What to do
Use the source passage on the Swedish FDI Screening Act to answer these questions.
(a) For limited liability companies, control of what percentage of the voting rights meets the influence requirement?
(b) Which three concepts are named as falling within the notion of a sensitive activity?
(c) How are media companies generally defined?

Whether the requirement of influence is met will depend on the legal form of the target company. For instance, in the case of limited liability companies, European companies and cooperative associations the influence requirement is met if the investment results (directly or indirectly) in the control of 10 % of the voting rights. The notification obligation is re-triggered each time the thresholds of 20 %, 30 %, 50 %, 65 % and 90 % of the voting rights are reached. The requirement of influence may also be met in the case of greenfield investments. Irrespective of the corporate form, influence may be considered through other (non-specified) means such as agreements with the target company or its owners where decision-making power is conferred to the investor.
The target company must also conduct a sensitive activity for an investment to be notifiable. This notion encompasses several concepts, such as essential services, critical raw materials and emerging technologies. These concepts have been defined in wide encompassing implementing regulations, covering the usual suspects, such as critical infrastructure, extraction of (some) rare earth metals and manufacturing of advanced technology.
What is a bit surprising is that the Swedish FDI Screening Act will exclude media companies from its scope, despite concerns raised by respondents during the consultation on the FDI Screening Act. Media companies are generally defined as entities offering general news services. This exclusion applies even if a media company engages in activities covered by the FDI Screening Act, as long as its primary purpose revolves around media-related activities.

Given data
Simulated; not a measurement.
{"formula": "Y2Ir4InSn3", "space_group": "P-4m2", "property": "Mössbauer parameters", "of": {"nucleus": "119Sn"}, "method": {"name": "r²SCAN", "program": "dft", "known_error": "In our tests its isomer shifts missed 27 measured ones by 0.12 mm/s on average, and its splittings were typically a quarter off, and too large for tin(II)."}, "notes": ["The parameters are for atoms at rest. Velocities are for the γ ray of 23.87 keV. The splitting has the sign of eQVzz, for the excited level's tabulated quadrupole moment Q of −132 mb (Stone, IAEA, INDC(NDS)-0833, 2021). A site's number counts its element's sites in the structure's order.", "The isomer shift is against CaSnO₃ or SnO₂, from the density at the nucleus by a straight line that is fitted to the measured shifts of 27 sites. How well it ranks similar crystals hasn't been tested.", "Spin–orbit coupling is left out, which can move the gradients at and beside Ir, In and Sn. In our tests it moved some heavy elements' by next to nothing, and Bi's in Bi₂Se₃ by over half."], "values": {"sites": {"Sn1": {"isomer_shift_mm_per_s": 1.51, "quadrupole_splitting_mm_per_s": 0.39, "Vzz_1e21_V_per_m2": -4.65, "asymmetry": 0, "Vzz_axis": "along c"}, "Sn2": {"isomer_shift_mm_per_s": 1.41, "quadrupole_splitting_mm_per_s": 0.75, "Vzz_1e21_V_per_m2": -9.08, "asymmetry": 0.02, "Vzz_axis": "along c (towards a neighbouring Ir)"}}, "mean_isomer_shift_mm_per_s": 1.44}, "structure": {"cell": {"a": 4.321, "c": 11.21}, "sites": [["Y", "2g", 0, 0.5, 0.2429], ["Ir", "1a", 0, 0, 0], ["Ir", "1b", 0.5, 0.5, 0], ["Ir", "2g", 0, 0.5, 0.6417], ["In", "1c", 0.5, 0.5, 0.5], ["Sn", "1d", 0, 0, 0.5], ["Sn", "2g", 0, 0.5, 0.8693]], "relaxed_in": "r²SCAN", "starting_structure": "a guess, made by putting other elements into a known structure and scaling its cell"}, "ground_state": {"method": "r²SCAN", "program": "dft", "energy_above_hull_meV_per_atom": 116, "magnetic_order": "none"}, "notes_on_the_results": {"notes": ["By Löwdin's projections, Sn1's valence shell holds 1.27 s and 2.74 p electrons, of which the p orbital along the axis of Vzz holds 1.00 electrons, and the two across it 0.87 each on average; Sn2's valence shell holds 1.34 s and 2.96 p electrons, of which the p orbital along the axis of Vzz holds 1.00 electrons, and the two across it 0.98 each on average. These counts move charge from anions to cations, so they compare only between sites with like neighbours, and to about 0.03 electron. In our tests an imbalance of under 0.2 electron followed the gradient poorly. In a few test crystals an s electron was worth about +3.6 mm/s of shift, and a p electron −0.4."]}, "run_times": {"this_property": ["r²SCAN single point with electric field gradients, 2 runs (10 atoms): 16 s (968 k-points) and 22 s (1,960 k-points) on 16 vCPUs (AMD EPYC).", "r²SCAN single point (10 atoms, 384 k-points): 38 s on 4 vCPUs (AMD EPYC).", "Together these used 13 vCPU-minutes."]}}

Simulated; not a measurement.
{"formula": "CeHgF6", "space_group": "Fm-3m", "property": "Bader charges", "method": {"name": "r²SCAN, with Bader's analysis of the density", "program": "our DFT code", "known_error": "In our tests on over 100 crystals, our DFT code's and VASP's mean charges of an element differed by 0.01 e in the median, and by about 0.3 e at most, in perchlorates, where our DFT code's match a calculation with all the electrons."}, "notes": ["A Bader charge is not an oxidation state: in a salt it's usually smaller, and in an alloy it also counts how the atoms share the space.", "Our own script averages the atoms' charges, and gives any maximum of the density on a bond between two like atoms of a non-metal or metalloid to those atoms.", "The values leave out spin–orbit coupling.", "The remaining notes are on the crystal's structure and ground state.", "The gap of a halide in r²SCAN is typically 25 to 35% too narrow, by our tests.", "With spin–orbit coupling a gap in r²SCAN is usually too narrow, so it needn't be nearer the real one than the gap without."], "values": {"mean_charges_e": {"Ce": 2.66, "Hg": 1.45, "F": -0.68}, "mean_basin_volumes_Å3": {"Ce": 16.0, "Hg": 18.4, "F": 17.4}}, "structure": {"cell": {"a": 8.895}, "sites": [["Ce", "4a", 0, 0, 0], ["Hg", "4b", 0.5, 0.5, 0.5], ["F", "24e", 0.2434, 0, 0]], "relaxed_in": "r²SCAN", "starting_structure": "a calculated one from the Alexandria database"}, "ground_state": {"method": "r²SCAN", "program": "our DFT code", "energy_above_hull_meV_per_atom": 81, "magnetic_order": "none"}, "notes_on_the_results": {"notes": ["The basins leave out 21% of the cell, where the density is under 0.001 electrons per bohr³.", "The remaining notes are on the crystal's structure and ground state.", "The crystal lies 81 meV per atom above another structure of this formula, one from our own calculations in space group Pmn2_1."]}, "run_times": {"this_property": ["Our DFT code, r²SCAN single point with Bader charges (8 atoms, 6×6×6 k-mesh): 15 s on 4 vCPUs (Intel Xeon)."]}}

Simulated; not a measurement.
{"series": "The ions of HfMe(NMe2)ₙ, in the gas", "what_changes": "the number of NMe2 ligands, n", "about": "These values are gathered from the members' own records, and the series may have further members that aren't given here. A pair of members is compared in the methods that have both. The methods disagree on it if two put it in opposite orders, each by more than any stated margin, and it's otherwise too close to tell if one is within that margin. Signs are counted likewise. A percentage is null where the mean size is within the margin. Agreement between methods doesn't show that they're right.", "quantities": [{"quantity": "the vertical ionisation energy, in eV", "methods_and_checks": ["Single points in PySCF, in a triple-zeta basis with diffuse functions (quadruple zeta for CCSD(T)), on ωB97X-D3(BJ) structures, with a shared spin–orbit shift and, unless the value is vertical, zero-point energy. A member may never have been made. The check that follows covers only the members that are marked as within it. On 24 measured vertical ionisation energies of transition metals' compounds (d⁰ and d¹⁰ halides and oxides, metallocenes and two carbonyls), ωB97M-V is off by a mean of 0.22 eV (2.3%), which passes the limit of 5% that was set beforehand, as do its trends."], "members": [{"member": "HfMe", "note": "In ωB97M-V, HfMe⁺ at the neutral's structure is a mixture of spins (⟨S²⟩ is 0.38, against 0.00 for a pure singlet), and no energy is corrected for that.", "ωB97M-V": 6.43, "PBE0-D3(BJ)": 6.39, "r²SCAN-D4": 6.35, "B2GP-PLYP-D3(BJ)": 6.41, "CCSD(T)": 6.51}, {"member": "HfMe(NMe2)", "ωB97M-V": 6.39, "PBE0-D3(BJ)": 6.14, "r²SCAN-D4": 6.17, "B2GP-PLYP-D3(BJ)": 6.25, "CCSD(T)": 6.47}, {"member": "HfMe(NMe2)2", "ωB97M-V": 5.77, "PBE0-D3(BJ)": 5.78, "r²SCAN-D4": 5.86, "B2GP-PLYP-D3(BJ)": 5.71}], "agreement": {"margin": 0.05, "all methods": {"on_each_member's_sign": {"agree": 3, "disagree": 0}, "on_each_pair's_order": {"agree": 2, "disagree": 0, "too_close_to_tell": 1}}, "PBE0-D3(BJ) against ωB97M-V": {"on_each_member's_sign": {"agree": 3, "disagree": 0}, "on_each_pair's_order": {"agree": 2, "disagree": 0, "too_close_to_tell": 1}, "mean_difference": -0.0933, "mean_absolute_difference_as_percent_of_the_mean_size": 1.6, "mean_absolute_difference_in_changes_between_members_as_percent_of_their_mean_size": 39.4}, "r²SCAN-D4 against ωB97M-V": {"on_each_member's_sign": {"agree": 3, "disagree": 0}, "on_each_pair's_order": {"agree": 2, "disagree": 0, "too_close_to_tell": 1}, "mean_difference": -0.07, "mean_absolute_difference_as_percent_of_the_mean_size": 2.1, "mean_absolute_difference_in_changes_between_members_as_percent_of_their_mean_size": 47.0}, "B2GP-PLYP-D3(BJ) against ωB97M-V": {"on_each_member's_sign": {"agree": 3, "disagree": 0}, "on_each_pair's_order": {"agree": 2, "disagree": 0, "too_close_to_tell": 1}, "mean_difference": -0.0733, "mean_absolute_difference_as_percent_of_the_mean_size": 1.2, "mean_absolute_difference_in_changes_between_members_as_percent_of_their_mean_size": 18.2}, "CCSD(T) against ωB97M-V": {"on_each_member's_sign": {"agree": 2, "disagree": 0}, "on_each_pair's_order": {"agree": 0, "disagree": 0, "too_close_to_tell": 1}, "mean_difference": 0.08, "mean_absolute_difference_as_percent_of_the_mean_size": 1.2, "mean_absolute_difference_in_changes_between_members_as_percent_of_their_mean_size": null}}}, {"quantity": "the adiabatic ionisation energy, in eV", "methods_and_checks": ["Single points in PySCF, in a triple-zeta basis with diffuse functions (quadruple zeta for CCSD(T)), on ωB97X-D3(BJ) structures, with a shared spin–orbit shift and, unless the value is vertical, zero-point energy. A member may never have been made. The check that follows covers only the members that are marked as within it. On 23 measured adiabatic ionisation energies of transition metals' compounds (small oxides, carbonyls, Cp compounds and three monofluorides), ωB97M-V is off by a mean of 0.22 eV (2.9%), which passes the limit of 5% that was set beforehand, as do its trends."], "members": [{"member": "HfMe", "note": "In ωB97M-V, HfMe⁺ is a mixture of spins (⟨S²⟩ is 0.33, against 0.00 for a pure singlet), and no energy is corrected for that.", "ωB97M-V": 6.37, "PBE0-D3(BJ)": 6.34, "r²SCAN-D4": 6.3, "B2GP-PLYP-D3(BJ)": 6.37, "CCSD(T)": 6.47}, {"member": "HfMe(NMe2)", "ωB97M-V": 6.19, "PBE0-D3(BJ)": 5.92, "r²SCAN-D4": 5.9, "B2GP-PLYP-D3(BJ)": 6.05, "CCSD(T)": 6.3}, {"member": "HfMe(NMe2)2", "ωB97M-V": 5.55, "PBE0-D3(BJ)": 5.56, "r²SCAN-D4": 5.59, "B2GP-PLYP-D3(BJ)": 5.5}], "agreement": {"margin": 0.05, "all methods": {"on_each_member's_sign": {"agree": 3, "disagree": 0}, "on_each_pair's_order": {"agree": 3, "disagree": 0}}, "PBE0-D3(BJ) against ωB97M-V": {"on_each_member's_sign": {"agree": 3, "disagree": 0}, "on_each_pair's_order": {"agree": 3, "disagree": 0}, "mean_difference": -0.0967, "mean_absolute_difference_as_percent_of_the_mean_size": 1.7, "mean_absolute_difference_in_changes_between_members_as_percent_of_their_mean_size": 34.1}, "r²SCAN-D4 against ωB97M-V": {"on_each_member's_sign": {"agree": 3, "disagree": 0}, "on_each_pair's_order": {"agree": 3, "disagree": 0}, "mean_difference": -0.107, "mean_absolute_difference_as_percent_of_the_mean_size": 2.2, "mean_absolute_difference_in_changes_between_members_as_percent_of_their_mean_size": 40.2}, "B2GP-PLYP-D3(BJ) against ωB97M-V": {"on_each_member's_sign": {"agree": 3, "disagree": 0}, "on_each_pair's_order": {"agree": 3, "disagree": 0}, "mean_difference": -0.0633, "mean_absolute_difference_as_percent_of_the_mean_size": 1.0, "mean_absolute_difference_in_changes_between_members_as_percent_of_their_mean_size": 17.1}, "CCSD(T) against ωB97M-V": {"on_each_member's_sign": {"agree": 2, "disagree": 0}, "on_each_pair's_order": {"agree": 1, "disagree": 0}, "mean_difference": 0.105, "mean_absolute_difference_as_percent_of_the_mean_size": 1.7, "mean_absolute_difference_in_changes_between_members_as_percent_of_their_mean_size": 5.6}}}, {"quantity": "the adiabatic electron affinity, in eV", "methods_and_checks": ["Single points in PySCF, in a triple-zeta basis with diffuse functions (quadruple zeta for CCSD(T)), on ωB97X-D3(BJ) structures, with a shared spin–orbit shift and, unless the value is vertical, zero-point energy. A member may never have been made. On 35 measured adiabatic electron affinities of transition metals' compounds (mostly oxides and carbonyls, with only two halides), ωB97M-V is off by a mean of 0.21 eV (9.9%), which passes the limit of 12% that was set beforehand, as do its trends. That is provisional, since 1 more, among the largest, hadn't ended."], "members": [{"member": "HfMe", "note": "In ωB97M-V the anion lies above the neutral and a free electron, so it's at best metastable. HfMe⁻ holds its electron so weakly that more diffuse functions might bind it markedly more.", "ωB97M-V": -0.02, "PBE0-D3(BJ)": 0.21, "r²SCAN-D4": 0.29, "B2GP-PLYP-D3(BJ)": 0.03, "CCSD(T)": 0.12}, {"member": "HfMe(NMe2)", "note": "HfMe(NMe2)⁻ holds its electron so weakly that more diffuse functions might bind it markedly more. ", "ωB97M-V": 0.1, "PBE0-D3(BJ)": 0.27, "r²SCAN-D4": 0.28, "B2GP-PLYP-D3(BJ)": 0.12, "CCSD(T)": 0.15}, {"member": "HfMe(NMe2)2", "ωB97M-V": 0.17, "PBE0-D3(BJ)": 0.12, "r²SCAN-D4": 0.09, "B2GP-PLYP-D3(BJ)": 0.25}], "agreement": {"margin": 0.05, "all methods": {"on_each_member's_sign": {"agree": 2, "disagree": 0, "too_close_to_tell": 1}, "on_each_pair's_order": {"agree": 0, "disagree": 2, "too_close_to_tell": 1}}, "PBE0-D3(BJ) against ωB97M-V": {"on_each_member's_sign": {"agree": 2, "disagree": 0, "too_close_to_tell": 1}, "on_each_pair's_order": {"agree": 1, "disagree": 2}, "mean_difference": 0.117, "mean_absolute_difference_as_percent_of_the_mean_size": 155.2, "mean_absolute_difference_in_changes_between_members_as_percent_of_their_mean_size": 147.4}, "r²SCAN-D4 against ωB97M-V": {"on_each_member's_sign": {"agree": 2, "disagree": 0, "too_close_to_tell": 1}, "on_each_pair's_order": {"agree": 0, "disagree": 2, "too_close_to_tell": 1}, "mean_difference": 0.137, "mean_absolute_difference_as_percent_of_the_mean_size": 196.6, "mean_absolute_difference_in_changes_between_members_as_percent_of_their_mean_size": 205.3}, "B2GP-PLYP-D3(BJ) against ωB97M-V": {"on_each_member's_sign": {"agree": 2, "disagree": 0, "too_close_to_tell": 1}, "on_each_pair's_order": {"agree": 3, "disagree": 0}, "mean_difference": 0.05, "mean_absolute_difference_as_percent_of_the_mean_size": 51.7, "mean_absolute_difference_in_changes_between_members_as_percent_of_their_mean_size": 31.6}, "CCSD(T) against ωB97M-V": {"on_each_member's_sign": {"agree": 1, "disagree": 0, "too_close_to_tell": 1}, "on_each_pair's_order": {"agree": 0, "disagree": 0, "too_close_to_tell": 1}, "mean_difference": 0.095, "mean_absolute_difference_as_percent_of_the_mean_size": 158.3, "mean_absolute_difference_in_changes_between_members_as_percent_of_their_mean_size": 75.0}}}, {"quantity": "the peak of the total cross section for ionisation by electrons, in Å²", "methods_and_checks": ["The binary-encounter-Bethe (BEB) model, on Hartree–Fock orbitals from PySCF, with core potentials beyond Ne. On 1 measured peak cross section of a transition metal's compound, BEB is off by 0.30 Å² (2.0%), but that is too few to judge."], "members": [{"member": "HfMe", "BEB": 9.63}, {"member": "HfMe(NMe2)", "BEB": 16.5}, {"member": "HfMe(NMe2)2", "BEB": 23.6}]}, {"quantity": "the mean static electronic polarisability, in Å³", "methods_and_checks": ["ωB97M-V without its VV10 term, in PySCF, with all electrons in x2c-TZVPPall and diffuse functions. The polarisability is the electronic part alone, from the dipole in small static fields. The check that follows covers only the members that are marked as within it. On 16 measured polarisabilities (of hydrides, halides, three metallocenes and OsO4), ωB97M-V is off by a mean of 0.31 Å³ (3.6%), which passes the limit of 6% that was set beforehand, as do its trends."], "members": [{"member": "HfMe", "ωB97M-V": 15.6}, {"member": "HfMe(NMe2)", "ωB97M-V": 19.0}, {"member": "HfMe(NMe2)2", "ωB97M-V": 20.9}]}]}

Answer to the problem
(a) 10 %
(b) Essential services, critical raw materials and emerging technologies
(c) As entities offering general news services